Friday, September 15, 2006

"Essentially the same" is not "substantially the same": the Nebraska Supreme Court denies efforts of casino gambling promoters to place new casino constitutional initiative on the 2006 ballot because it would be "essentially" the same as the defeated 2004 initiative, and so contrary to the Nebraska Constitution "resubmission" clauseState ex rel. Lemon v. Gale, S-06-909, 272 Neb. 295. The resubmission clause, "Article III sec 2 states: "The same measure, either in form or in essential substance, shall not be submitted to the people by initiative petition, either affirmatively or negatively, more often than once in three years" The Nebraska Supreme Court finds that barring constitutional initiatives that are "essentially" the same for three years meant that the 2006 casino initiative to introduce one casion per congressional district was essentially the same as the 2004 defeated initiative that would have permitted the legislature to introduce gambling legislation.
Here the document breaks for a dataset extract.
DFT results

[r²SCAN] monoclinic BMgNaO3 [C2/c]: lattice constant a = 4.994 Å, lattice constant b = 8.799 Å, lattice constant c = 5.496 Å [expt.: a = 5.013, b = 8.801, c = 5.528 Å (295 K, powder X-ray diffraction, on the paper's own axes)]
[GGA-PBEsol] TiReSi [P31m], Ag substituting for Re, 1 in 9: lattice constant a = 6.758 Å, lattice constant c = 3.229 Å, mean distance from the doped site to its 4 nearest neighbours = 2.489 Å, change in volume per atom = 0.933 %
[rVV10] trigonal Se4SnTi [P3m1], Ga_Sn center, substitution level 1/4: lattice constant a = 3.736 Å, lattice constant c = 12.15 Å, mean distance from the doped site to its 6 nearest neighbours = 2.645 Å, change in volume per atom = -2.924 %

The district court had erroneously equated "esentially" with "substantially." New Jersey had permitted successive ballot initiatives in the 1970s to reintroduce casino gambling because the second measure was not "substantially " the same as the earlier defeated one. Young v. Byrne, 144 N.J. Super. 10, 364 A.2d 47 (1976). We conclude that the essential substance of the 3 Casinos Initiative submitted for 2006 and Initiative 417 submitted to the electorate in 2004 is the same: amending the constitution to authorize enactments permitting the operation of games of chance. We therefore determine that the district court erred in ruling that inclusion of the 3 Casinos Initiative on the 2006 general election ballot would not violate the resubmission clause and in ordering Gale to proceed with signature verification and to submit the measure to the Attorney General for ballot title preparation.